Fast Stream Ciphers

A quick post. 

We have some home made cheapy frankenstorage, thats based around a low end celeron class desktop CPU. This is fine for moderate raid work, but recently I had to shovel a few terabytes between them, over the network. Making that run quickly enough led to a bit of experimentation with the speeds of the different ciphers.

Normally I’d reach for nc at this point and run something like this on the sender

# export GZIP="-4"
# tar czf - /partition_to_be_backed_up | pv | nc remote_host 31337 

with an nc listener outputting to tar in the right place to receive the data on the remote_host, with an optional pv to get the output rate.  

The -4 option to gzip can make a large difference on underpowered systems. At a trade off of about 10% of the compressed space, you can be up to 10x quicker than gzip -9. 

This system only had two cores.

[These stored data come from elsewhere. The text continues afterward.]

| compound | symmetry | system | theory | remark | largest spin moment on one atom [μB] | experiment |
|---|---|---|---|---|---|---|
| O3-type sodium chromium disulfide | - | -2% equibiaxial strain in (0001) | GGA-PBE | - | 2.699 | unstrained NaCrS2 (R-3m): ordered moment = 2.48 μB (for Cr, powder neutron diffraction) |
| NbNiO4 | P2/c | - | HSE | - | 0.910 | - |
| MnGeO3 (manganese metagermanate) | R3c | - | GGA-PBE | - | 4.790 | MnGeO3 (orthopyroxene (enstatite type), Pbca): ordered moment = 4.04 μB (for Mn, 4.2 K, second Mn sublattice, neutron diffraction) |
| Mn2K2RbF7 | I4/mmm | +1.5% equibiaxial strain in (001) | vdW-DF | not the ground state | 4.641 | - |
| AlFeBi2O6 | Pmm2 | +2% equibiaxial strain in (001) | r²SCAN+rVV10 | not the ground state | 4.060 | - |
| ordered EuGa0.5Al1.5 | R-3m | -2.25% equibiaxial strain in (0001) | r²SCAN | - | 6.500 | - |
| Al3FeO6 | Pc | - | r²SCAN | - | 4.090 | - |
| Mo6Ni6C | Fd-3m | - | GGA-PBE | - | 0.000 | - |
| CrTa2Zn2O8 | C2/c | - | r²SCAN | - | 3.670 | - |
| NiCrSi | Pnma | - | GGA-PBE | - | 2.250 | - |
| Mn3NbP4O16 | Pm | - | r²SCAN | - | 4.540 | - |
| Fe21K2C6 | Fm-3m | - | GGA-PBE | - | 2.490 | - |
| CrIn2O5 | Cmcm | - | PBE+U | - | 2.170 | - |
| Mn3PbSO8 | Fdd2 | - | PBE+U | - | 4.540 | - |
| K3CoGe2O7 | C2/c | - | r²SCAN | - | 2.970 | - |
| inverse spinel SnCo2O4 | Imma | - | GGA-PBE | not the ground state | 2.506 | SnCo2O4 (alloy, Fd-3m): ordered moment = 2.57 μB (for Co, 1.6 K, neutron powder diffraction) |
| FeGaO3 (gallium ferrite) | R32 | - | GGA-PBEsol | not the ground state | 3.680 | FeGaO3 (Pc2_1n, Pna21): ordered moment = 3.9 μB (for Fe, Fe1 site) |
| Ni2BaP2O8 | R-3 | +1% equibiaxial strain in (10-10) | r²SCAN | - | 1.689 | unstrained Ni2BaP2O8 (R-3): ordered moment = 2 μB (for Ni, 4.2 K, neutron diffraction) |
| Co11CaO16 | P-4m2 | - | PBE+U | - | 2.650 | - |
| CrRbF5 | P1 | - | r²SCAN | - | 1.970 | - |
| FeMg3Na3Ge4 | P63mc | - | GGA-PBE | - | 1.790 | - |
| Hf9Mo3CrAs | P63/mmc | - | GGA-PBE | - | 0.000 | - |
| CdCl2-type nickel chloride | R-3m | +2% equibiaxial strain in (0001) | LDA (VWN) | - | 1.420 | unstrained NiCl2 (R-3m): ordered moment = 2.11 μB (for Ni) |
| TaCrTe4 | P2/m | in the ferromagnetic phase | HSE | - | 3.270 | - |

Computed values

| formula | space group | system | theory | result |
|---|---|---|---|---|
| AgSn15Te16 | Im-3m | - | r2SCAN+rVV10 | total magnetic moment per atom 0.0 μB/atom |
| ScNiSn | Pnma | - | r²SCAN | theoretical band gap 0.0 eV |
| Os2NbGa(111) surface | Fm-3m, No. 225 | - | r²SCAN | surface energy per unit area 3.2 J m⁻² |
| V2SiO7 | Pa-3, No. 205 | interstitial sodium atom | r²SCAN | Na binding energy (one added atom) 1.45 eV; insertion voltage for a single Na atom 1.45 V; volume occupied by a single inserted Na atom 2.0 Å^3; Na-induced change in net cell magnetic moment (one atom added) 1 Bohr magnetons |
| BiIrSe | P213 | temperature: 300 | r²SCAN | largest principal value of the r2SCAN BTE lattice thermal conductivity tensor at 300 K 11.82 W m-1 K-1; r2SCAN-BTE orientationally averaged lattice thermal conductivity at 300 K in the isotopically pure limit 11.89 W m-1 K-1; r2SCAN BTE 4ph share of heat-carrying phonon scattering at T = 300 K 3.0 %; Λ_50 at 300 K (phonon BTE, r2SCAN) 124.5 nm; κ_L along a at 300 K (BTE, r2SCAN) 11.82 W m-1 K-1; lattice thermal cond. κ_latt ∥ b (T = 300 K, r2SCAN, Boltzmann eq.) 11.82 W m-1 K-1 |
| Cu4Te5Se | Pmmn, No. 59 | - | r²SCAN | formation energy 0.0 eV atom⁻¹ |
| LiCa4B3N6 | Im-3m, No. 229 | - | r²SCAN | theoretical band gap 2.7 eV |
| Cu2SnTe3(011) surface | Imm2, No. 44 | - | r2SCAN+rVV10 | surface energy per unit area 0.5 J m⁻² |
| C6H18B10O2 | P-1, No. 2 | - | G0W0@r2SCAN | theoretical smallest direct gap from G0W0 with spin-orbit coupling 8.39 eV; smallest vertical gap minus band gap by single-shot GW including spin-orbit effects 0.00 eV |
| chalcopyrite-type ZnSiP2 | - | - | r2SCAN+rVV10 | cell volume per atom 19 Å³ per atom |
| AgCd2AlTe4 | I-42m, No. 121 | temperature: 300, carriers: electrons, doping: 19 | r²SCAN | longitudinal elastic constant supplied to AMSET 64 GPa |
| Ni3PtGe4(012) surface | P2_1/m, No. 11 | no spin | r²SCAN | workfunction 4.8 eV |
| CuHg2AlS4(001) surface | I-42m, No. 121 | - | r2SCAN+rVV10 | surface energy per unit area 0.5 J m⁻² |
| Zr3C2 | R-3m | dilute Ir solute | r²SCAN | enthalpy of dissolution per Ir atom 0.62 eV; E_sol(Ir) at the solubility limit 2.72 eV; Ir impurity relaxation volume Ω_rel 11.6 Å^3 |
| Hf3Ni5(310) surface | Cmcm, No. 63 | no spin | r²SCAN | surface energy per unit area 2.2 J m⁻² |
| VMo3 | Fm-3m, No. 225 | - | r²SCAN | elongation of the equilibrium morphology 1; ECS flatness 1; percentage of total facet area from the dominant form in the equilibrium morphology 48 %; weighted surface energy γ̄ (Wulff shape) 3.19 J m⁻²; E_f of a 5 nm nanoparticle 0.265 eV atom⁻¹; equilibrium crystal shape (ECS) sphericity Ψ 0.97 |
| InV3O9 | C2/c, No. 15 | - | HSE06 | smallest HSE06 direct gap between the first and second conduction bands near the band edge (up to 5 eV) 0.12 eV |
| Zn2TeI3 | P21/c | - | r2SCAN+D4 | total magnetic moment per atom 0.0 μB/atom |
| Cu2ZnSiTeSe3 | Cm, No. 8 | - | r2SCAN+rVV10 | cell volume per atom 22 Å³ per atom |
| LaCuSe2 | P2_1/c, No. 14 | - | r2SCAN+rVV10 | total magnetic moment per atom 0.0 μB/atom |
| Ti4ON3 | Pm-3m | - | r²SCAN | D_calc 5.44 g/cm3; energy relative to the most stable decomposition products 59 meV/atom; atomization energy per atom 6.59 eV atom⁻¹; DOS at E_F 0.47 per eV per atom |
| beta-NaGaO2 | - | - | r²SCAN | modulus of elasticity in shear 35 GPa; Young modulus 91 GPa |
| CaZn2N2 | P-3m1, No. 164 | - | r²SCAN | modulus of elasticity in shear 90 GPa; Young modulus 221 GPa |
| TiSn15Te16 | Im-3m, No. 229 | - | r2SCAN+rVV10 | bulk modulus 39 GPa |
DFT results

Formula, Functional, Remark, Transition-state Ru–C bond length for the bond being broken [Å], "d_TS(C-O), forming bond [Å]", "Transition-state imaginary-mode wavenumber with immobile slab atoms, sign dropped [cm⁻¹]", net adsorbate charge at the transition state from Bader analysis [e], Change in forward activation energy on including zero-point energy [eV]
reaction Ru(Cp)* + O* → Ru* + cyclo[CH(O)CHCHCHCH]* on Ru(10-15), rev-vdW-DF2, "the saddle is only one stage's, and another may be higher; the barrier may be far too high, as the path may not begin at the reactant's lowest pose; DFT didn't follow the whole path", 2.15, 1.80, 488, -0.79, -0.03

formula  space group  system  method  result
TiV3C3  R3m  ε_biax = +3% in the (0001) plane  GAM  electronic DOS in a window of about ±0.2 eV centered on the Fermi energy 0.725 states/eV per atom; strain energy per atom 18.25 meV atom⁻¹; average in-plane stress (tensile positive) 9.930 GPa
Y3Sc2SiTe5  C2/m  ε_biax = +0.8% in the (010) plane  r2SCAN  d_max from Si to its first coordination shell 2.991 Å; out-of-plane strain normal to (010) -0.249 %
MgCo2Ge  P4/mmm  -  MACE-MPA-0 (machine-learned potential)  bulk modulus 142 GPa
CdTiSi2O7  C2  -  PBEsol  volume per atom 11.5 A^3/atom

DFT results

In2O6SiZn [R3, no. 146] | r2SCAN | CBM effective mass 0.26 m_0
GeSi4Sn [Imm2, no. 44] | mTASK | CBM effective mass 0.29 m_0
Al2Au2SSe3 [P1, no. 1] | r2SCAN | CBM effective mass 0.42 m_0
GaIn3P3Sb [Cm, no. 8] | HSE06 | CBM effective mass 0.07 m_0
Calculated properties

crystal  symmetry  system  functional  enthalpy of formation [eV/atom]
orthorhombic Al4Th  Imma, orthorhombic  -  BEEF-vdW  -0.30
KBaSrIr  P3m1  -  r2SCAN  -0.07
triclinic Cd2Cs10O7  P-1, triclinic  -  PBE  -1.04
cubic Pb2Pt  Fm-3m, cubic  -  r2SCAN  -0.23
hexagonal BBeIr6Sn5  P-62m, hexagonal  -  r2SCAN  -0.28
monoclinic H2HfO6P2  P21/c, monoclinic  -  r²SCAN+rVV10  -2.35
orthorhombic O5PbSi2  Pmn21, orthorhombic  -  r2SCAN  -2.57
hexagonal SnY2  P63/mmc, hexagonal  -  r2SCAN  -0.66
Rb4HfO4  P-1  -  r2SCAN  -2.22
cubic Al12Mn  Im-3, cubic  -  r2SCAN  -0.07
tetragonal AuPt2Rh2  I4/mmm, tetragonal  -  r2SCAN  0.01
cubic BiTl  Pm-3m, cubic  -  r²SCAN+rVV10  0.10
tetragonal AlMg2Rh2  P4/mmm, tetragonal  -  r2SCAN  -0.73
monoclinic ordered Cs0.5Rb1.5ZnO2  Cm, monoclinic  -  PBE  -1.22
orthorhombic Cl2S2Zn3  Pmmm, orthorhombic  -  r2SCAN  -1.11
hexagonal CsLi4Pt8  P-6m2, hexagonal  -  PBE  -0.46
tetragonal AsGeLaTh  P4/mmm, tetragonal  -  r2SCAN  -1.35
tetragonal ordered MgTe0.25Se0.5S0.25  P-4m2, tetragonal  -  r²SCAN+rVV10  -1.37
orthorhombic IInO  Pmmn, orthorhombic  -  HSE06+D3  -1.17
Pa3In  I4/mmm  -  r²SCAN+rVV10  -0.03
CsGaSe2-mC16  -  -  r²SCAN+rVV10  -1.16
monoclinic Al10C10Ho3Rb  P21/m, monoclinic  -  r2SCAN  -0.37
cubic Al2HeZr6  Fm-3m, cubic  spin polarisation off  r2SCAN  0.06
Hf4RuHg  P4/mmm  -  r²SCAN+rVV10  -0.37
rhombohedral O3PbSn  R-3, rhombohedral  -  r²SCAN+rVV10  -1.66
monoclinic Au2Cd3Pt7  P2/m, monoclinic  -  PBE  -0.15
wurtzite BeSe  P63mc, hexagonal  -  r2SCAN  -0.93
tetragonal LaRu2Si2  I4/mmm, tetragonal  -  r²SCAN+rVV10  -0.94
orthorhombic Er2Ga4IrRh  Amm2, orthorhombic  -  r2SCAN  -0.85
ZnBe2O3  Imm2  -  r2SCAN  -2.47
triclinic BrClNb  P-1, triclinic  -  HSE06+D3  -1.08
trigonal Ba2La2Rh7  P-3m1, trigonal  -  PBE  -0.36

Formula & Space group & Case & Theory & Remark & Result \\
\hline
BrCl2Cr & C2/m, monoclinic & - & r2SCAN+rVV10 & - & shear modulus μ 14 GPa; tensile modulus 35 GPa \\
CoZn3 & I4/mmm & (112) surface & r2SCAN & - & work function φ 4.59 eV \\
Ag2HgS2Se2Sn & C2, monoclinic & - & r2SCAN+rVV10 & - & density ρ 6.08 g/cm³; decomposition energy (negative if stable) 26 meV per atom; crystal binding energy relative to isolated atoms 3.04 eV per atom \\
Sr2FeAlO6 (strontium iron aluminum oxide) & P4/mmm, tetragonal & - & r2SCAN+U & - & incompressibility 162 GPa \\
Sc-Ni-Au compound ScNi4Au & F-43m, cubic & - & r2SCAN & - & V/N 12.9 A^3/atom \\
α-AlH4Li & - & (11-1)-oriented surface & r2SCAN & perhaps lowered by a distortion & surface energy per unit area 0.22 J/m2 \\
Mn2Co3Al & Cmmm & - & r2SCAN & - & density ρ 7.63 g/cm³; decomposition energy (negative if stable) 35 meV per atom; crystal binding energy relative to isolated atoms 4.30 eV per atom; density of states at the Fermi level 0.36 per eV per atom \\
Zr-Pd-Pb compound ZrPdPb & P63/mmc, hexagonal & (11-20)-oriented surface & r2SCAN & - & surface energy per unit area 1.17 J/m2 \\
{"compound": "Ga2AlN3", "space_group": "Cc", "method": "CAM-B3LYP", "calculated largest E_g near the Fermi energy [eV]": 7.116, "calculated E_LUMO − E_HOMO [eV]": 7.116, "experiment": "Ga2AlN3 (alloy, P63mc): band gap = 4.09 eV (film, photoluminescence peak)"}
{"compound": "3R beta-CuCNS", "space_group": "R3m", "system": "Cd substituting for Cu, 12.5% Cd", "method": "HSE06", "calculated largest E_g near the Fermi energy [eV]": 2.234, "calculated E_LUMO − E_HOMO [eV]": 0.000, "experiment": "undoped CuCNS (beta, hexagonal (rhombohedral), R3m): band gap = 3.6 eV (powder, UV-visible absorption)"}
{"compound": "Ga₄N₃P", "space_group": "Pmn2₁, #31", "system": "neutral nitrogen monovacancy (V_N) (site 2 of 2), supercell of 32 atoms", "method": "r²SCAN", "remark": "doubtful: the moment doesn't fit the electron count, so bands are partly filled on this k-mesh", "calculated largest E_g near the Fermi energy [eV]": 1.086, "calculated E_LUMO − E_HOMO [eV]": 0.000}
{"compound": "MgCdZn5O7", "space_group": "R3m", "system": "neutral Cd-on-Zn antisite (site 1 of 5), 42-atom cell", "method": "HSE06", "calculated largest E_g near the Fermi energy [eV]": 1.955, "calculated E_LUMO − E_HOMO [eV]": 1.955}
{"compound": "RuFrF₆", "space_group": "R-3m, #166", "system": "neutral native fluorine interstitial (Fᵢ), supercell of 24 atoms", "method": "HSE06", "calculated largest E_g near the Fermi energy [eV]": 2.346, "calculated E_LUMO − E_HOMO [eV]": 2.346, "total spin moment per cell [Bohr magnetons]": 10, "largest single-site spin moment (m_max) [Bohr magnetons]": 1.898}
{"compound": "monoclinic LaPO₄", "system": "neutral hydrogen in an interstitial position (Hᵢ), supercell of 24 atoms", "method": "r²SCANh", "calculated largest E_g near the Fermi energy [eV]": 4.255, "calculated E_LUMO − E_HOMO [eV]": 2.139, "total spin moment per cell [Bohr magnetons]": 1, "largest single-site spin moment (m_max) [Bohr magnetons]": 0.091, "experiment": "undoped LaPO4 (P21/c): band gap = 8.7 eV"}
{"compound": "Y2Sc5InN8", "space_group": "P4/mmm", "method": "HSE06", "calculated largest E_g near the Fermi energy [eV]": 1.204, "calculated E_LUMO − E_HOMO [eV]": 1.204}
{"compound": "VNCl₄", "space_group": "P-1, #2", "system": "carbon replacing nitrogen (C_N), site fraction 1/6", "method": "HSE06+D3(BJ)", "calculated largest E_g near the Fermi energy [eV]": 1.767, "calculated E_LUMO − E_HOMO [eV]": 1.767, "total spin moment per cell [Bohr magnetons]": 1}
{"compound": "stannite ZnCu₂SiTe₄", "space_group": "I-42m, #121", "system": "selenium replacing copper (Se_Cu), site fraction 1/10", "method": "r²SCAN", "calculated largest E_g near the Fermi energy [eV]": 0.588, "calculated E_LUMO − E_HOMO [eV]": 0.000, "experiment": "undoped ZnCu2SiTe4 (stannite, I-42m): band gap = 1.47 eV (300 K, direct)"}
{"compound": "SnBi₂CaO₆", "space_group": "R3, #146", "system": "nitrogen replacing oxygen (N_O) (4-fold site), site fraction 1/18", "method": "GW (G0W0 from r²SCAN)", "remark": "doubtful: the cells may differ in a second way, such as a distortion that only some of them made, so their differences needn't come from the stated change", "calculated largest E_g near the Fermi energy [eV]": 2.108, "calculated E_LUMO − E_HOMO [eV]": 2.108}
{"compound": "CaAl2O4", "space_group": "P21/m", "system": "Pt substituting for Al (site 2 of 2), 25% Pt", "method": "WC", "calculated largest E_g near the Fermi energy [eV]": 0.715, "calculated E_LUMO − E_HOMO [eV]": 0.000}
{"compound": "Zn8S3Se5", "space_group": "R3m", "system": "P substituting for S (site 2 of 3), 1 in 9", "method": "HSE06", "calculated largest E_g near the Fermi energy [eV]": 2.490, "calculated E_LUMO − E_HOMO [eV]": 0.000}
{"compound": "MgK₂C₂O₆", "space_group": "R-3m, #166", "system": "boron replacing carbon (B_C), site fraction 1/8", "method": "GW (G0W0 from HSE06)", "calculated largest E_g near the Fermi energy [eV]": 4.811}
{"compound": "NiAs-type BaO", "space_group": "P6₃/mmc, #194", "method": "RS-DDH", "calculated largest E_g near the Fermi energy [eV]": 4.489, "calculated E_LUMO − E_HOMO [eV]": 4.489, "experiment": "BaO (rocksalt, Fm-3m): band gap = 4.0 eV"}
{"compound": "LiZnCl3", "space_group": "Cmc21", "system": "Cu substituting for Zn, 1 in 6", "method": "HISS", "calculated largest E_g near the Fermi energy [eV]": 3.269, "calculated E_LUMO − E_HOMO [eV]": 3.265, "total spin moment per cell [Bohr magnetons]": 1, "largest single-site spin moment (m_max) [Bohr magnetons]": 0.748}
{"compound": "TiGeO4", "space_group": "Pmc21", "system": "Cl substituting for O (next to 2 Ge and 1 Ti), 1 in 16", "method": "HSE06", "calculated largest E_g near the Fermi energy [eV]": 4.068, "calculated E_LUMO − E_HOMO [eV]": 0.255, "largest single-site spin moment (m_max) [Bohr magnetons]": 0.422}
{"compound": "BaSi₄O₉", "space_group": "P-6c2, #188", "system": "tellurium replacing silicon (Te_Si) (6-fold site), site fraction 1/8", "method": "PBEsol", "calculated largest E_g near the Fermi energy [eV]": 3.851, "calculated E_LUMO − E_HOMO [eV]": 3.851}
{"compound": "Ga₂In₄PAs₅", "space_group": "Pm, #6", "method": "HSE06", "calculated largest E_g near the Fermi energy [eV]": 0.722, "calculated E_LUMO − E_HOMO [eV]": 0.722}
{"compound": "Al₁₀Ge₂O₁₉", "space_group": "Cmc2₁, #36", "method": "RS-DDH", "calculated largest E_g near the Fermi energy [eV]": 5.917, "calculated E_LUMO − E_HOMO [eV]": 5.917}
{"compound": "ZnPS₃", "system": "atomically thin sheet", "method": "r²SCAN+D3(BJ)-ATM", "calculated largest E_g near the Fermi energy [eV]": 3.485, "calculated E_LUMO − E_HOMO [eV]": 3.485}
{"compound": "B₄₈AuSi₁₅", "space_group": "Cm, #8", "method": "vdW-DF3-opt2", "calculated largest E_g near the Fermi energy [eV]": 1.073, "calculated E_LUMO − E_HOMO [eV]": 0.000}
{"compound": "Sn₃Pb₅Te₈", "space_group": "Cmmm, #65", "system": "neutral tellurium monovacancy (V_Te) (site 1 of 5), supercell of 32 atoms", "method": "PBE0", "calculated largest E_g near the Fermi energy [eV]": 1.220, "calculated E_LUMO − E_HOMO [eV]": 1.220}
{"compound": "P₂WO₈", "space_group": "C2/m, #12", "system": "arsenic replacing phosphorus (As_P) (site 2 of 2), site fraction 1/8", "method": "BEEF-vdW", "calculated largest E_g near the Fermi energy [eV]": 2.251, "calculated E_LUMO − E_HOMO [eV]": 2.251}
{"compound": "Mg2STe", "space_group": "R3m", "system": "neutral Mg vacancy (next to 3 S and 1 Te), 64-atom cell", "method": "vdW-DF-cx", "calculated largest E_g near the Fermi energy [eV]": 1.767, "calculated E_LUMO − E_HOMO [eV]": 0.000}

There are other options – like pigz for multicore machines. 

However, this needed ssh. 

Since ssh dropped the none cipher as a default compiled in option most people go with the default and just bear the delay. 

A bit of testing gave me the following results however;

Cipher Name      Transfer Rate recorded (kbit/sec)
3des (default) 237209.7
des 242359.0
blowfish 242359.0
arcfour 326436.8

So with a combination of fast gzip and arcfour, we get almost 100kbit/sec faster. In this case, that lopped several hours off the transfer time. 

Since taking the notes for this post, I’ve found the following blog post which goes into much more detail.

http://blog.famzah.net/2010/06/11/openssh-ciphers-performance-benchmark/

Their cpu under test is much slower than the one we had, but there is still benefit to be had by choosing the correct cipher with the ‘-c’ option to scp.